Tuesday, 14 September 2010

Mind. Ink. Paper.

sheesh
if only i can put all this monkey business in my head down on paper.
maybe it will give me some relief from the relentless dreams i have been having, when i finally do fall asleep. maybe its my brain screaming at me, telling me i need to get all these thoughts out in a different way. talking about some of them is just not cutting it. perhaps i should be making movies. perhaps i should be writing more songs or a book or just pages and pages of nonsense. maybe its just that i watch too much tv. those big wigs in hollywood are turning my brain to be a full consumer and not a free thinker. maybe its just the booze. but why when i try do something about it does it feel worse? i try write, nothing gets penned down. i try film, i have no content. i try create a song, i have no inspiration. i try not watch tv, and i get very very bored.
i need a holiday.
i need an escape.
i need my insanity to be let out.
i need...........

Friday, 13 August 2010

Horse S$%t

blah blah freaking blah. 15 bucks for a sandwich. how is that cheap? bread is 7bucks. and even that is expensive. i feel like an old sailor telling the stories of his glory days. the days us young folk will never understand because "back then life was different. we did not have any of these gadgets you kids play with." tell me another tail. i want to hear about when life was good, because i bet even then, life was pretty shitty for someone. but thats neither here nor there. freaking 15 bucks for a sandwich. and all it had on it was cheese. where have the good days gone......

Thursday, 14 January 2010

Maladjusted Sadist

Oh the great power and pull of the rat race.
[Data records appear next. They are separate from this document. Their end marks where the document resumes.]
Simulation summary

K3PdHg2 (space group Pnma), (102) surface
functional: r2SCAN meta-GGA
work function: 2.3 eV

MgNiIr (space group Imma), (121) surface
functional: r2SCAN meta-GGA
work function: 4.4 eV

Mg5Rh6Ge (space group Immm), (101) face
functional: r2SCAN meta-GGA
work function: 4.0 eV

Hf2AlSi2 (space group Immm), (121) face
functional: r2SCAN meta-GGA
work function: 3.9 eV

Ca3Au4 (space group R-3), (14-50) face
functional: r2SCAN meta-GGA
work function: 3.1 eV

Nd2Ga2Te (space group R-3m), (01-15) face
functional: r2SCAN meta-GGA
work function: 3.6 eV

BiHgO3 (space group R-3c), (0001) face
functional: r2SCAN meta-GGA
work function: 4.7 eV

TiW2Re (space group Immm), (112) face
functional: r2SCAN meta-GGA
work function: 4.8 eV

We dont want it, but we need it. Or so we are told. Why must i push papers for some rich dickhead who does nothing but make me pay more for the shit i dont really need. maybe i'm just angry. maybe i'm just a little hurt. had a job. now its gone. so now i will look for another. its not a life i was enjoying. but its a life i need. why? someone tell me. cause at the moment i am cruising from pain to pain. hurt to hurt. failure to failure. who wants my life? i do. but not this one. yet i keep running the circle route. right back to where i came from.